Digging deeper into the Thaksin’s administration, we see that his expansionary fiscal policies were indeed able to reduce poverty on both an absolute and a relative basis. According to World Bank statistics, from 2000-2004,Thailand’s national poverty headcount ratio fell from 20.7% to 11.5%, while the share of income earned by the bottom 20% of earners increased from 5.85% to 6.1%. That was supportive of a -0.7pt decrease in Thailand’s GINI Coefficient (a measure of income equality) from 2000-2004 to 42.5 (World Bank).

 

Such gains were not without costs, as growth in both government expenditures and tax receipts far outpaced previous and subsequent administrations. Still, “Thaksinomics” (as his policies have been popularly dubbed) were able to grow the Thai economy enough to reduce the country’s gross sovereign debt burden -1,583bps to 42% of GDP by his forced removal from office in late 2006.

 

Thailand’s Lady Luck? - 2

 

For now, it looks as if Thailand’s political elite and military will let the Pheu Thai have its way. A recent shift to a more neutral stance out of the military and former Prime Minister Abhisit Vejiajiva’s late Sunday night resignation after conceding defeat in the election paves the way for a peaceful transition of power – an outcome we’d argue the market is anticipating based upon our proprietary quantitative analysis of the benchmark SET Index.

 

Thailand’s Lady Luck? - 3

 

As always, political instability remains a near-to-intermediate term risk in Thailand, though certainly not at the level we once perceived it to be. The real risks to the Thai economy lie over the long-term TAIL and they are generally regarding the implementation of a second round of “Thaksinomics”. For now, we’d be predisposed to wait and watch for more color on the new regime’s strategies, but we can certainly see a case whereby the successful implementation of such pro-growth policies proves bullish for Thai equities over the long-term TAIL.

 

By “successful implementation”, we mean in a way that encourages sustainable consumption growth and job creation with limited impact on inflation.

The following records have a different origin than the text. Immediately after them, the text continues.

{"compound": "orthorhombic Sn2Pd2TaY", "space_group": "Pmn21", "system": "Mg(Sn) center, Δμ at the growth limit of lowest defect ΔHf", "method": "ML-r2SCAN with HSE06 band edges", "remark": "further charges may be stable", "formation energy with Fermi level in mid gap [eV]": 2.16}
{"compound": "monoclinic Sr2BaTe3O12", "space_group": "P21/c", "system": "I(O) center, Δμ at the growth limit of lowest defect ΔHf", "method": "ML-r2SCAN with HSE06 band edges", "remark": "further charges may be stable", "formation energy with Fermi level in mid gap [eV]": 2.59}
{"compound": "tetragonal CaF2", "space_group": "P42/mnm", "system": "Ca(i) center, Δμ at the growth limit of lowest defect ΔHf", "method": "ML-r2SCAN with HSE06 band edges", "remark": "further charges may be stable", "formation energy with Fermi level in mid gap [eV]": -2.30}
{"compound": "monoclinic HgAg2GeTe3S", "space_group": "Cm", "system": "Mn(Ag) center", "method": "an ML model of the study of a defect (r2SCAN+rVV10, against HSE06's band edges)", "remark": "further charges may be stable", "defect's formation energy in mid-gap, under the growth that favours it [eV]": 0.44}
{"compound": "Na16MgCd7Sn7PbS32", "space_group": "P-4", "system": "N on S's site, in the growth that favours it most", "method": "ML-r2SCAN with HSE06 band edges", "remark": "further charges may be stable", "formation energy with Fermi level in mid gap [eV]": 3.84}
{"compound": "BeGeP2", "space_group": "I-42d", "system": "Ge on Be's site, in the growth that favours it most", "method": "ML-r2SCAN with HSE06 band edges", "remark": "further charges may be stable", "formation energy with Fermi level in mid gap [eV]": 0.83}
{"compound": "triclinic K2GeSe3", "space_group": "P-1", "system": "Ge(Se) center, Δμ at the growth limit of lowest defect ΔHf", "method": "ML-r2SCAN+rVV10 with HSE06 band edges", "remark": "further charges may be stable", "formation energy with Fermi level in mid gap [eV]": 1.76}
{"compound": "rhombohedral ScNaSe2", "space_group": "R-3m", "system": "Ge(Se) center", "method": "an ML model of the study of a defect (r2SCAN+rVV10, against HSE06's band edges, with one trapped carrier's self-interaction removed)", "remark": "further charges may be stable", "defect's formation energy in mid-gap, under the growth that favours it [eV]": 2.24}
{"compound": "Bi4Ge3O12", "space_group": "I-43d", "system": "Sb on Bi's site, in the growth that favours it most", "method": "ML-r2SCAN with HSE06 band edges", "remark": "further charges may be stable", "formation energy with Fermi level in mid gap [eV]": 0.44}
{"compound": "trigonal CeLaCs2Se4", "space_group": "P-3m1", "system": "Va(Se) center, Δμ at the growth limit of lowest defect ΔHf", "method": "ML-r2SCAN+rVV10 with HSE06 band edges", "remark": "further charges may be stable", "formation energy with Fermi level in mid gap [eV]": 0.62}
{"compound": "Li8Th3ZrTe12", "space_group": "C2", "system": "Te vacancy, in the growth that favours it most", "method": "ML-r2SCAN+rVV10 with HSE06 band edges", "remark": "further charges may be stable", "formation energy with Fermi level in mid gap [eV]": 1.51}
{"compound": "SrGa2O4", "space_group": "P21/c", "system": "Mg on Ga's site", "method": "an ML model of the study of a defect (r2SCAN, against HSE06's band edges)", "remark": "further charges may be stable", "defect's formation energy in mid-gap, under the growth that favours it [eV]": 1.12}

# Output of a DFT surrogate for known or invented materials

ML-r²SCAN predicts that the (101) facet of orthorhombic SrYSiAu [Pnma] has an electron work function of 2.74 eV.

ML-r²SCAN+rVV10 gives the (001) surface of BaMg2Mn6Ge6 [P-4m2] an electron work function of 1.96 eV.

ML-r²SCAN gives the (100) facet of monoclinic Ru4N [C2/m] an electron work function of 5.16 eV.

ML-r²SCAN predicts that the (001) facet of orthorhombic Zn6LaSr5 [Cmmm] has an electron work function of 3.00 eV.

ML-r²SCAN gives the (001) facet of tetragonal AlCr4 [I4/mmm] an electron work function of 3.89 eV.

ML-r²SCAN+rVV10 gives the (115) facet of tetragonal MgCuSn2 [P4/mmm] an electron work function of 4.13 eV.

ML-r²SCAN gives the (010) facet of orthorhombic SnIn5Mg2 [Pbam] an electron work function of 3.99 eV.

ML-r²SCAN predicts that the (100) facet of tetragonal AgMg4Sc5 [P4/mmm] has an electron work function of 3.34 eV.

ML-r²SCAN predicts that the (10-11) facet of rhombohedral Co3La2Si [R-3m] has an electron work function of 2.38 eV.

ML-r²SCAN predicts that the (001) facet of orthorhombic AlGaFe [Pmmm] has an electron work function of 4.48 eV.

ML-r²SCAN gives the (111) facet of tetragonal Bi2Y3O [P4/nmm] an electron work function of 3.37 eV.

ML-r²SCAN gives the (20-3) facet of monoclinic Mn2S5 [C2/m] an electron work function of 5.58 eV.

ML-r²SCAN+D4 predicts that the (11-20) surface of Y6Hf2GaSe9 [R3m] has an electron work function of 3.23 eV.

ML-r²SCAN+rVV10 predicts that the (0001) facet of trigonal GaHg2Ca4KC16 [P-3m1] has an electron work function of 2.77 eV.

ML-r²SCAN predicts that the (10-10) facet of trigonal Zn2GaAs2 [P-3m1] has an electron work function of 4.58 eV.

ML-r²SCAN gives the (10-4) surface of Ba2Mg [P21/m] an electron work function of 2.45 eV.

It remains to be seen whether or not the young Yingluck can pull that off. At the bare minimum, we would not want to be short-and-holders of Thai equities (or any equities for that matter) due to the likelihood that the market bids up Thai economic growth. If we’ve learned anything over the last few years, it’s that investors are generally much less willing to distinguish between sustainable, organic growth and short-to-intermediate term, stimulus-driven growth en route to price discovery.